Agostinho Guerreiro, president of Crea, a public entity representing members of the engineering profession, urged authorities here to act before other buildings tumble down.

"These buildings aren't necessarily going to fall down next week or next month — I don't want to cause public panic — but these 100 or so buildings are definitely in bad enough shape that action is required," Guerreiro told The Associated Press. "We need a public planning strategy that takes these buildings into account and takes concrete steps to preserve them."

About half the at-risk buildings are rambling bourgeois homes from the turn of the 20th century or even earlier, while about 20 were built as recently as the 1980s and abandoned because of money, legal or other problems, he said.

He said that like the buildings in the Tuesday and January incidents, most of the at-risk structures are concentrated in the historic downtown, where gutted, once-grand bourgeois homes are wedged between modern towers.

Other areas of concern are the neighborhood around the legendary Maracana soccer stadium, where the World Cup final is to be held, and the popular nightlife hotspot Lapa, he said. But he added that vast renovation projects under way in and around Maracana should make any risk negligible for the soccer tournament, while bar and nightclub owners' renovation of many old buildings in Lapa had substantially reduced the risk in that area.

Guerreiro said his statistics were based on an exhaustive 2003 study, updated with the findings of the agency's inspectors as they visit building sites to certify the presence a qualified engineer.
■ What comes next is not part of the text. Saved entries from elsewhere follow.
Simulation summary

Formula; System; Method; Remark; Pseudocubic short-axis length [Å]; Median of the three pseudocubic lattice parameters [Å]; Long-axis lattice parameter of the pseudocubic cell [Å]
antipolar orthorhombic (Pbca) ZrO2 with Ni on 3.12% of the cation sites and compensating vacancies on 1.56% of the O sites; stress-free, one quasi-random Zr31NiO63 cell; r²SCAN+rVV10; not checked against measurements; 5.028; 5.095; 5.254
m-phase Hf₀.₅Zr₀.₅O₂ (P21/c) with a germanium content of 6.25% of all cations; Hf₁₅Zr₁₅Ge₂O₆₄ SQS supercell, one configuration, matched to the polar phase's (111) plane at -2% biaxial strain, own lowest-energy orientation; DFT (LDA); "not checked against measurements; the monoclinic phase is strongly distorted"; 4.986; 5.093; 5.287
t-HfO₂ (space group P42/nmc) with 12.5% Ta on the cation sublattice and 3.12% compensating cation vacancies per cation site; no applied stress, one SQS realization with cell contents Hf₂₇Ta₄O₆₄; r²SCAN+rVV10; "not checked against measurements; the tetragonal cell is distorted, and is tetragonal only on average"; 5.036; 5.051; 5.187
tetragonal (P42/nmc) HfO₂:Gd with Gd at a cation-site fraction of 6.25% and compensating V_O at an O-site fraction of 1.56%; Hf₃₀Gd₂O₆₃ SQS supercell, one configuration, matched to the polar phase's (001) plane at -2% biaxial strain, own lowest-energy orientation; DFT (LDA); not checked against measurements; 4.896; 5.075; 5.095
tetragonal (P42/nmc) ZrO₂ doped with Sn on 3.12% of the cation sites, plus uncompensated vacancies on 3.12% of the O sites; no applied stress, one SQS realization with cell contents Zr₃₁SnO₆₂; r²SCAN+rVV10; not checked against measurements; 5.084; 5.086; 5.202
antipolar Pbca-Hf₀.₅Zr₀.₅O₂ with 6.25% of the host cations replaced by indium and 6.25% by tantalum; no applied stress, one SQS realization with cell contents Hf₁₄Zr₁₄In₂Ta₂O₆₄; r²SCAN+rVV10; not checked against measurements; 5.007; 5.064; 5.233
antipolar o-ZrO₂ (Pbca) containing 12.5% Al and 6.25% Si on a cation basis plus compensating V_O on 3.12% of the O sublattice; no applied stress, one SQS realization with cell contents Zr₂₆Al₄Si₂O₆₂; r²SCAN+rVV10; not checked against measurements; 4.995; 5.049; 5.145
antipolar orthorhombic Pbca Hf₀.₅Zr₀.₅O₂ with a magnesium cation fraction of 3.12% and a compensating oxygen-vacancy concentration of 1.56% of O sites; Zr₁₆Hf₁₅MgO₆₃ SQS supercell, one configuration, matched to the polar phase's (001) plane at -2% biaxial strain, own lowest-energy orientation; DFT-r2SCAN; not checked against measurements; 4.948; 5.153; 5.255
tetragonal (P42/nmc) HfO2 with Y on 12.5% of the cation sites, Ge on 6.25% of the cation sites and compensating vacancies on 3.12% of the O sites; stress-free, one quasi-random Hf26Y4Ge2O62 cell; r²SCAN+rVV10; "not checked against measurements; the tetragonal cell is distorted, and is tetragonal only on average"; 5.079; 5.109; 5.123
Ce-doped orthorhombic Pbcn HfO₂ with 6.25% of cation sites doped; Hf₃₀Ce₂O₆₄ SQS supercell, one configuration, matched to the polar phase's (111) plane at +3% biaxial strain, own lowest-energy orientation; DFT-r2SCAN; not checked against measurements; 5.050; 5.253; 5.597
tetragonal (P42/nmc) HfO2 with Zr on 75% of the cation sites; stress-free, one quasi-random Zr24Hf8O64 cell; DFT-r2SCAN; -; 5.084; 5.084; 5.220
tetragonal (P42/nmc) Hf0.5Zr0.5O2; clamped to the polar phase's (011) plane at -2% biaxial strain, in its own lowest orientation, one quasi-random Hf16Zr16O64 cell; r²SCAN+rVV10; not checked against measurements; 5.048; 5.048; 5.145
undoped tetragonal ZrO₂ (P42/nmc) with charge-uncompensated vacancies on 1.56% of O sites; lattice-matched to the (001) plane of the polar phase at +2% biaxial strain, in its own lowest-energy orientation, Zr₃₂O₆₃ supercell; DFT (LDA); "not checked against measurements; the tetragonal cell is distorted, and is tetragonal only on average"; 5.090; 5.117; 5.317
ZrO₂ in the tetragonal P42/nmc structure with Gd replacing 3.12% of the cations and F replacing 1.56% of the anions; no applied stress, one SQS realization with cell contents Zr₃₁GdO₆₃F; r²SCAN+rVV10; not checked against measurements; 5.095; 5.095; 5.212
polar orthorhombic Hf₀.₅Zr₀.₅O₂ (space group 29) with cation-site Al at 6.25% and compensating O vacancies on 1.56% of the O sublattice; Hf₁₅Zr₁₅Al₂O₆₃ SQS supercell, one configuration, matched to the polar phase's (001) plane at +2% biaxial strain, own lowest-energy orientation; r²SCAN+rVV10; not checked against measurements; 4.964; 5.119; 5.345
tetragonal (P42/nmc) Hf₀.₅Zr₀.₅O₂ co-doped with Gd on 12.5% and Ge on 6.25% of the cation sites, with compensating vacancies on 3.12% of the O sites; no applied stress, one SQS realization with cell contents Hf₁₃Zr₁₃Gd₄Ge₂O₆₂; r²SCAN+rVV10; not checked against measurements; 5.097; 5.133; 5.155
m-phase Hf₀.₅Zr₀.₅O₂ (P21/c) with a silicon content of 6.25% of all cations; Hf₁₅Zr₁₅Si₂O₆₄ SQS supercell, one configuration, matched to the polar phase's (111) plane at -2% biaxial strain, own lowest-energy orientation; r²SCAN+rVV10; "not checked against measurements; the monoclinic phase is strongly distorted"; 5.015; 5.144; 5.358
monoclinic (P21/c) ZrO2 with Ca on 3.12% of the cation sites and Ta on 6.25% of the cation sites; stress-free, one quasi-random Zr29Ta2CaO64 cell; DFT (LDA); not checked against measurements; 5.081; 5.179; 5.234
polar orthorhombic Hf₀.₅Zr₀.₅O₂ (space group 29) with cation-site Sc at 6.25% and compensating O vacancies on 1.56% of the O sublattice; Hf₁₅Zr₁₅Sc₂O₆₃ SQS supercell, one configuration, matched to the polar phase's (111) plane at -2% biaxial strain, own lowest-energy orientation; DFT-PBEsol; not checked against measurements; 5.005; 5.037; 5.184
m-phase ZrO₂ (P21/c) with a tin content of 25% of all cations; no applied stress, one SQS realization with cell contents Zr₂₄Sn₈O₆₄; DFT (LDA); not checked against measurements; 5.096; 5.127; 5.300
tetragonal P42/nmc phase of HfO₂ in which strontium replaces 6.25% of the cations, filling consecutive cation planes normal to the polar phase's b axis one at a time, and 3.12% of the oxygen atoms are removed for charge balance; relaxed lattice, Hf₃₀Sr₂O₆₂ simulation cell; r²SCAN+rVV10; "not checked against measurements; the tetragonal cell is distorted, and is tetragonal only on average"; 5.100; 5.113; 5.113
antipolar Pbca-HfO₂ with 12.5% of the host cations replaced by gallium and 12.5% by tantalum; no applied stress, one SQS realization with cell contents Hf₂₄Ga₄Ta₄O₆₄; DFT (LDA); not checked against measurements; 4.905; 4.965; 5.128
tetragonal (P42/nmc) ZrO₂:Ga with Ga at a cation-site fraction of 6.25% and compensating V_O at an O-site fraction of 1.56%; Zr₃₀Ga₂O₆₃ SQS supercell, one configuration, matched to the polar phase's (111) plane at 0% biaxial strain, own lowest-energy orientation; DFT-PBEsol; not checked against measurements; 5.059; 5.068; 5.186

Crea does not have the right to order its own building inspections, he said.

After the January tragedy, some critics lashed out at what they called a lack of oversight by local authorities, saying it creates a culture of impunity that leads to accidents.

Guerreiro pointed to the private sector, which is largely behind the renaissance in Lapa, as a possible solution to the dangerously dilapidated buildings.

"Happily, the technology is at a point where most of these buildings could be fully recuperated, especially if there's an entrepreneur who'd continue to invest in their maintenance," he said.